A student in Fairfax County Public Schools is calling out administrators for allegedly mishandling her sexual assault claims against another student, saying they manipulated her into silence.
With a single tweet, Lake Braddock Secondary School senior Samar Rafiqzad set off a firestorm at the school. On Monday she wrote, “Long read but Lake Braddock Administration severely mishandles sexual harassment/assault & then manipulates their students into silence which they benefit from … it happened to me and I know I’m not alone so I’m sharing my story.”
“I wanted to bring awareness to it, not only to get like a sense of peace for myself, but just so that other people didn’t feel alone,” she said.
Rafiqzad says administrators at the school failed to investigate complaints of sexual harassment and assault from her and five other female students against the same male classmate last year.
"It wasn’t really handled by the administration," she said. "They never updated us of what was going on and they made it difficult for us to talk to them and see any results. They didn’t make us feel comfortable coming forward."
Instead of pressing charges against the teenage boy, she asked the school's associate principal to look into potential violations of Title IX — the federal civil rights law that prohibits discrimination on the basis of sex, including sexual harassment or sexual violence.
“She told me that there was nothing that she could do,” Rafiqzad said. “She said that they already switched our seats and that I didn’t have evidence and that it was essentially just rumors.”
Rafiqzad says the girls then tried taking their complaints further up the chain of command but were shrugged off or ignored altogether.
"It was hard to keep coming back to these adults who were supposed to be on my side and who I was supposed to trust and just hear them tell me over and over that basically what I was saying wasn’t valid," Rafiqzad said. "It just felt like I didn’t matter, and I had to continually fight and advocate for myself."
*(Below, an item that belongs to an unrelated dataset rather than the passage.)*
Computed values

formula & symmetry & functional & remark & result \\
\hline
FeSnIrO$_{6}$ & #163 & r²SCAN+U & - & first-neighbor distance r(Ir–O) 1.96 angstrom; first-neighbor distance r(Fe–O) 2.06 angstrom; first-neighbor distance r(Sn–O) 2.06 angstrom \\
Ag$_{3}$InGa$_{8}$Se$_{14}$ & #8 & r²SCAN + spin-orbit coupling & - & energy separation of the spin-split valence bands 13 meV; valence-band spin-splitting coefficient α 0.18 eV Å; magnitude of the conduction-band spin splitting 0.00 meV; spin-splitting coefficient α$_{CB}$ 0.09 eV Å \\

“I have gone to every single administrator over and over, and no action was ever taken or proper action wasn’t taken, which is why I felt the need to share it on social media,” she said.
Since Monday current and former students have responded sharing similar experiences.
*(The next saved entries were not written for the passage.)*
First-principles data

When the cubic indium arsenide (110)/cubic hafnium oxide (110) interface is calculated with r2SCAN+rVV10, the work of interfacial separation is 0.93 J/m2, the d$_{min}$ (film–substrate) is 2.05 Å and the dipole potential step across the interface is 1.23 eV.
We ran r2SCAN+rVV10 on Cu3Au(111) on Ti-ended TiB2(0001) (aluminium diboride structure) and found that its work of separation (WoS) is 4.15 J/m2, its interfacial work of adhesion (bounded above by 2γ of the metal) is 3.26 J/m2, its angle of contact is 0 ° and its interface spacing is 2.10 Å.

Computed values

| Compound | Case | Method | Remark | Log10 of the uptake rate on TiN(100) over that on Al2O3 (150 °C) |
|---|---|---|---|---|
| bare TiN(100) vs. amorphous Al2O3 (7.2 OH nm⁻²) | initial uptake of dicarbonyl(methylcyclopentadienyl)(nitrosyl)molybdenum after the inhibitor bis(dimethylamino)dimethylsilane (100 Pa; a layer with a one-molecule gap in each cell wherever it stays), precursor at 10 Pa | transition-state theory on r2SCAN+rVV10 (no better than guessing on published processes) | this method missed its lab check on sticking probabilities; first steps on ideal surfaces, not a film's selectivity; one patch of a glass that a learned potential made; the slab has a lower form; this approach missed its lab check on selectivity; uptake on TiN(100) may be too high | 10.3 |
Computed values

| compound | symmetry | functional | calculated energy gap [eV] |
|---|---|---|---|
| ordered Nb2Se0.5S0.5 | P4mm, #99 | DFT-r2SCAN | 0.00 |
| Na2ZnGeO4 | I-4 | DFT-HSE06 | 4.46 |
DFT results

TiNb2Al9 (Fmmm) was studied in r2SCAN, where its mean distance from Nb to its 12 nearest neighbours equals 2.823 Å.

{"formula": "PbFe2PaO8", "sg": "I-4m2, #119", "xc": "HSE06", "sizes of the largest moments within atomic spheres (Fe) [μB]": 3.60}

“I’m glad that more people can come forward, but it’s really sad to see how many people this has happened to and how deeply it has affected them,” Rafiqzad said.
"I wasn’t expecting it to blow up as much as it has but I'm grateful to see all the support," she said. "A lot of people are sharing their stories, and I think a lot more people are realizing what happened to them wasn’t handled correctly by the school, either."
In a letter to parents this week, the Lake Braddock principal acknowledged the post, saying the school takes the allegations seriously and students should go to FCPS if they feel their concerns haven’t been addressed.
In a statement to News4, FCPS said, "Any report, or allegation, of such a nature is of deep concern to FCPS. All students deserve to feel welcome and safe in their classrooms and learning spaces. In order to protect the confidentiality of our students, FCPS cannot comment on the specifics of these claims, although FCPS stresses that any allegations of sexual harassment or sexual assault are taken very seriously."
As she heads towards graduation Rafiqzad says it’s been a difficult year.
“I was very anxious,” she said. “I felt unsupported, especially by the administration.”
"It's been really stressful," she said. "It's impacted my grades. It's impacted my mental health. It's taken a lot of energy and time advocating for myself and having to talk to these administrators over and over and make an effort to talk to them and try to get change while they're constantly telling me that they did nothing wrong and nothing can be done."
She says she’ll never get the resolution or outcome she wants, but if she’s raised awareness, it was worth it.
“I don’t think there’s anything that can make up for everything I had to go through and endure during my high school experience, but if this can make a lasting difference and if it can help other people, then I think it’s done some good,” she said.